I have this quotation flagged in my notebook from an earlier reading of her essay collection Second Words:

“I’ve implied that the writer functions in his or her society as a kind of soothsayer, a truth teller; that writing is not mere self-expression but a view of society and the world at large, and that the novel is a moral instrument. Moral implies political, and traditionally the novel has been used not only as a vehicle for social commentary but as a vehicle for political commentary as well. The novelist, at any rate, still sees a connection between politics and the moral sense, even if politicians gave that up some time ago. By ‘political’ I mean having to do with power: who’s got it, who wants it, how it operates; in a word, who’s allowed to do what to whom, who gets what from whom, who gets away with it and how.”

But this week, I turned to a new essay, available in the U.K. via Profile Books, in Democracy: Eleven Writers and Leaders on What It Is—and Why It Matters.

“Democracy” is also available via the Financial Times website. She reads her piece in six minutes and the video makes those minutes fly past. (Even in print though, it’s a slim pocket-sized book, and the essays are short, language honed.) This post’s Flip-box at the bottom of the page features a quote, so even if you don’t have six minutes, you likely have six seconds to watch that flip.

MARM 2024 PLANS

Launch (November 1)
Dancing Girls, “Training” (November 5)
Old Babes in the Wood, “My Evil Mother” (November 7)
Week Two: Update and Check-In (November 10)
Dancing Girls, “Lives of the Poets” (November 12)
Old Babes in the Wood, “The Dead Interview” (November 14)
Week Three: Update and Check-In (November 18)
Margaret Atwood’s 84th Birthday (November 18)
Dancing Girls, “Dancing Girls” (November 19)
Old Babes in the Wood, “Impatient Griselda” (November 21)
Week Four: Update and Check-In (November 24)
Dancing Girls, “Giving Birth” (November 26)
Old Babes in the Wood, “Bad Teeth” (November 28)
Wrap-Up (November 30)

What else did I read this week? You’ll see that both stories this week filled a square in my Bingo card, which I’ve already managed to muck up, with a carelessly placed glass or mug, so now it’s not just a layer on the image making it look like a crumpled piece of paper. #therealdeal

And I read the first poem in Interlunar because Bookish Beck mentioned she borrowed it from one of her libraries; there are a couple of lovely snake poems at the beginning, which suited another square.
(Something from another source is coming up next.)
First-principles data

Within r²SCAN, Mg5Zn2In4 in Pbam is found to have a formation energy from the elements of -0.10 eV/atom. ZrPd8In2 in C2/m was studied in r²SCAN, where its formation energy from the elements equals -0.58 eV/atom. TlPuSn2Cl8 in P-1 was studied in r2SCAN+U, where its formation energy from the elements equals -1.55 eV/atom. Within r²SCAN, Sc2Mo3Si4 in Pnma is found to have a formation energy from the elements of -0.74 eV/atom.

Because I was feeling some kind of way on Wednesday, I also read a 2013 essay included in Burning Questions: “How to Change the World”.

Right away in that essay she raises the point that we need to define all sorts of those terms, like ‘How’ and ‘Change’ and ‘World’. That might sound glib, but her positioning of the need for clarity makes it clear that these are the kind of essential conversations that we need to have more often. It reminded me that, even when we think we are communicating, we aren’t meaning the same thing when we utter even commonly used words let alone when we discuss complicated ideas.

Several of you are already thinking about your MARM reading and some have already begun.

Kaggsy is returning to an old favourite,

Bill has posted about one of the short stories in Old Babes (the one about Orwell) and one of his comments on another from that collection this week reveals he’s also well into Life before Man, which Bookish Beck is also reading (along with the poetry above).

Laila is reading The Tent and Good Bones. 

Alice has three books in mind (two of the bigger novels and Burning Questions).

Whispering Gums is eyeing a short story,

Madame Bibi has two posts planned about short stories.

Helen is thinking about Alias Grace.

And a few of you (like Larissa and Naomi and Reese) are still contemplating. Ohhhh, I hope I didn’t miss anyone. Please leave a link below if I have overlooked a post-or a person!-somewhow.

Or maybe you’re only just discovering our cosy little MARMy corner of the bookish world. (This is the seventh MARM and here was the first chat of MARM2024. Links in the text box too, of course.)

It’s lovely to be “in company” here, for one more MARM. Thanks for reading!

MARM Quote-of-the-Week

Margaret Atwood

“When a government fails to deliver basic necessities, the result is either a toppling of power or a brutal crackdown. So says history.”